Dirty tricks at Hillary Clinton’s State Department 216
An article by Sharyl Attkisson at the Daily Signal uncovers deep and shameless corruption in Hillary Clinton’s State Department.
It is a shocking story. If it is true – and it certainly rings true – it should not merely put Hillary Clinton out of the running for the presidency, but bring her reputation into such disrepute that the best thing she could do is retire permanently from public life. It should also launch a legal investigation if the Obama DOJ under Eric Holder were not equally corrupt.
Deputy Assistant Secretary Raymond Maxwell, a chief officer in the Bureau of Near Eastern Affairs, was one of the four totally innocent people “disciplined” for unspecified wrong-doing over the Benghazi attack.
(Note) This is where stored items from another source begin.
Machine-learning estimates, not calculations

Calculations on the germanium-copper pair (Ge(Hf)–Cuᵢ) in HfO₄Si [I4₁/amd] with surrogate HSE06 yield a pairing energy (isolated defects minus complex) for Ge(Hf)′′ + Cuᵢ• → (Ge(Hf)-Cuᵢ)′ of 2.01 eV.

Calculations on the iron-hydrogen pair (Feᵢ–Hᵢ) in Si with ML-predicted HSE06 yield a pairing energy (isolated defects minus complex) for Feᵢ× + Hᵢ• → (Feᵢ-Hᵢ)• of 0.71 eV.

Calculations on the hafnium-manganese pair (Hf(Al)–Mn(Al)) in aluminum nitride AlN with ML-estimated HSE06 yield a pairing energy (isolated defects minus complex) for Hf(Al)× + Mn(Al)′ → (Hf(Al)-Mn(Al))′ of 0.55 eV.

Calculations on the germanium-iodine pair (Ge(Hf)–I(O)) in ordered Hf₀.₅Zr₀.₅O₂ [Pc] (modeled as an ordered alloy) with ML-HSE06 yield a pairing energy (isolated defects minus complex) for Ge(Hf)• + I(O)••••• + h⁺ → (Ge(Hf)-I(O))••••••• of 1.26 eV.

With surrogate HSE06, we obtain for the barium-nitrogen pair (Ba(Hf)–Nᵢ) in monoclinic HfO₂ a pairing energy (isolated defects minus complex) for Ba(Hf)′′ + Nᵢ•• → (Ba(Hf)-Nᵢ)× of 1.86 eV.

With ML-predicted HSE06, we obtain for the iodine-nitrogen pair (I(O)–N(O)) in α-quartz O₂Si a pairing energy (isolated defects minus complex) for I(O)• + N(O)′ → (I(O)-N(O))× of 1.58 eV.

Calculations on the tantalum-oxygen pair (Ta(Mo)–Oᵢ) in molybdenite (MoS₂) [P6₃/mmc] with ML-estimated HSE06 yield a pairing energy (isolated defects minus complex) for neutral pair from neutral constituents of 0.11 eV.

With ML-estimated HSE06, we obtain for the lithium-manganese pair (Li(Al)–Mn(Al)) in theta-Al₂O₃ a pairing energy (isolated defects minus complex) for neutral pair from neutral constituents of 2.08 eV.

Calculations on the germanium-lithium pair (Ge(Ga)–Liᵢ) in gallium nitride GaN with surrogate HSE06 yield a pairing energy (isolated defects minus complex) for Ge(Ga)• + Liᵢ• → (Ge(Ga)-Liᵢ)•• of -0.48 eV.

With surrogate HSE06, we obtain for the sulfur-carbon pair (S(F)–Cᵢ) in fluorite CaF₂ a pairing energy (isolated defects minus complex) for S(F)• + Cᵢ•••• → (S(F)-Cᵢ)••••• of -0.21 eV.

With surrogate HSE06, we obtain for In on Zr's site next to N on O's site in monoclinic ZrO2 [P21/c] a pairing energy (isolated defects minus complex) for In(Zr)• + N(O)••••• → (In(Zr)-N(O))•••••• of 1.26 eV.

With ML-estimated HSE06, we obtain for the calcium-fluorine pair (Ca(In)–F(O)) in indium gallium zinc oxide InGaZnO₄ [P2/m] (modeled as an ordered alloy) a pairing energy (isolated defects minus complex) for Ca(In)× + F(O)• → (Ca(In)-F(O))• of 0.32 eV.

With ML-estimated HSE06, we obtain for the magnesium-cobalt pair (Mg(Zn)–Coᵢ) in zinc oxide ZnO a pairing energy (isolated defects minus complex) for Mg(Zn)× + Coᵢ•• → (Mg(Zn)-Coᵢ)•• of -0.02 eV.

Calculations on interstitial C next to interstitial Fe in zinc-blende ZnSe [F-43m] with ML-estimated HSE06 yield a pairing energy (isolated defects minus complex) for neutral pair from neutral constituents of 1.06 eV.

With surrogate HSE06, we obtain for the bismuth-chlorine pair (Bi(C)–Cl(C)) in 4H-CSi [P6₃mc] a pairing energy (isolated defects minus complex) for Bi(C)′ + Cl(C)′ → (Bi(C)-Cl(C))′′ of 0.32 eV.

Calculations on the iodine-chromium pair (I(Te)–Crᵢ) in zinc telluride ZnTe with ML-predicted HSE06 yield a pairing energy (isolated defects minus complex) for Fermi energy at the valence band edge of -0.42 eV.

With ML-HSE06, we obtain for the iron-iron pair (Fe(Ti)–Fe(Ti)) in antiferrodistortive O₃SrTi a pairing energy (isolated defects minus complex) for neutral pair from neutral constituents of 0.24 eV.

With estimated HSE06, we obtain for the arsenic-scandium pair (As(N)–Sc(Si)) in sinoite (N₂OSi₂) a pairing energy (isolated defects minus complex) for As(N)× + Sc(Si)′ → (As(N)-Sc(Si))′ of -0.01 eV.

Calculations on O on Ge's site next to interstitial Co in zinc-blende SiGe [F-43m] (an ordered alloy) with ML-HSE06 yield a pairing energy (isolated defects minus complex) for O(Ge)′ + Coᵢ× → (O(Ge)-Coᵢ)′ of 1.81 eV.

With ML-HSE06, we obtain for the fluorine-silicon pair (F(Sb)–Si(Ga)) in gallium antimonide GaSb a pairing energy (isolated defects minus complex) for F(Sb)′′ + Si(Ga)• → (F(Sb)-Si(Ga))′ of 0.96 eV.

Calculations on the boron-vacancy pair (B(La)–V(La)) in A-type La₂O₃ with estimated HSE06 yield a pairing energy (isolated defects minus complex) for B(La)′′ + V(La)′′′ → (B(La)-V(La))′′′′′ of -0.25 eV.

With estimated HSE06, we obtain for the aluminum-lanthanum pair (Al(Sn)–La(Sn)) in tetragonal OSn a pairing energy (isolated defects minus complex) for Fermi energy at mid-gap of 0.45 eV.

With estimated HSE06, we obtain for the sulfur-zirconium pair (S(O)–Zr(Mg)) in magnesium oxide MgO a pairing energy (isolated defects minus complex) for S(O)× + Zr(Mg)•• → (S(O)-Zr(Mg))•• of 0.11 eV.

Calculations on Mo on Ga's site next to interstitial Li in zinc-blende GaAs [F-43m] with ML-predicted HSE06 yield a pairing energy (isolated defects minus complex) for Mo(Ga)′ + Liᵢ• → (Mo(Ga)-Liᵢ)× of 0.57 eV.

Calculations on Sn on In's site next to interstitial Cr in CuAu-I ordered InGaAs2 [P-4m2] (an ordered alloy) with estimated HSE06 yield a pairing energy (isolated defects minus complex) for Sn(In)• + Crᵢ• → (Sn(In)-Crᵢ)•• of -0.29 eV.

With ML-HSE06, we obtain for the strontium-chromium pair (Sr(Cu)–Crᵢ) in cuprite (Cu₂O) a pairing energy (isolated defects minus complex) for neutral pair from neutral constituents of 0.7 eV.

Calculations on interstitial C next to interstitial C in β-Ga2O3 [C2/m] with ML-predicted HSE06 yield a pairing energy (isolated defects minus complex) for neutral pair from neutral constituents of 2.05 eV.

Calculations on the germanium-phosphorus pair (Ge(In)–P(O)) in bixbyite In₂O₃ [Ia3̄] with ML-HSE06 yield a pairing energy (isolated defects minus complex) for Ge(In)• + P(O)••• → (Ge(In)-P(O))•••• of 0.08 eV.

With ML-estimated HSE06, we obtain for F on O's site next to P on Ti's site in anatase TiO2 [I41/amd] a pairing energy (isolated defects minus complex) for F(O)• + P(Ti)′ → (F(O)-P(Ti))× of 0.28 eV.

With ML-HSE06, we obtain for As on C's site next to Se on C's site in C [Fd-3m] a pairing energy (isolated defects minus complex) for As(C)• + Se(C)× → (As(C)-Se(C))• of -0.1 eV.

With ML-HSE06, we obtain for C on P's site next to Te on P's site in zinc-blende GaP [F-43m] a pairing energy (isolated defects minus complex) for C(P)′ + Te(P)• → (C(P)-Te(P))× of 0.46 eV.

Calculations on the strontium-zirconium pair (Sr(Al)–Zr(Al)) in rhombohedral perovskite AlLaO₃ with ML-estimated HSE06 yield a pairing energy (isolated defects minus complex) for Sr(Al)′ + Zr(Al)• → (Sr(Al)-Zr(Al))× of 0.19 eV.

In other words, they were scapegoated, while those guilty of letting four Americans, including the Ambassador – the high representative of the United States of America – be murdered in Benghazi, have been exonerated by a white-washing Accountability Review Board (ARB).
It is Maxwell who reveals what happened.
His department “was charged with collecting emails and documents relevant to the Benghazi probe”.
On a certain week-end, “confidants” of then Secretary of State Hillary Clinton (how many is not told) gathered in a basement room where documents were stored, and separated some before handing over a batch to the ARB.
“I was not invited to that after-hours endeavor, but I heard about it and decided to check it out on a Sunday afternoon,” Maxwell says.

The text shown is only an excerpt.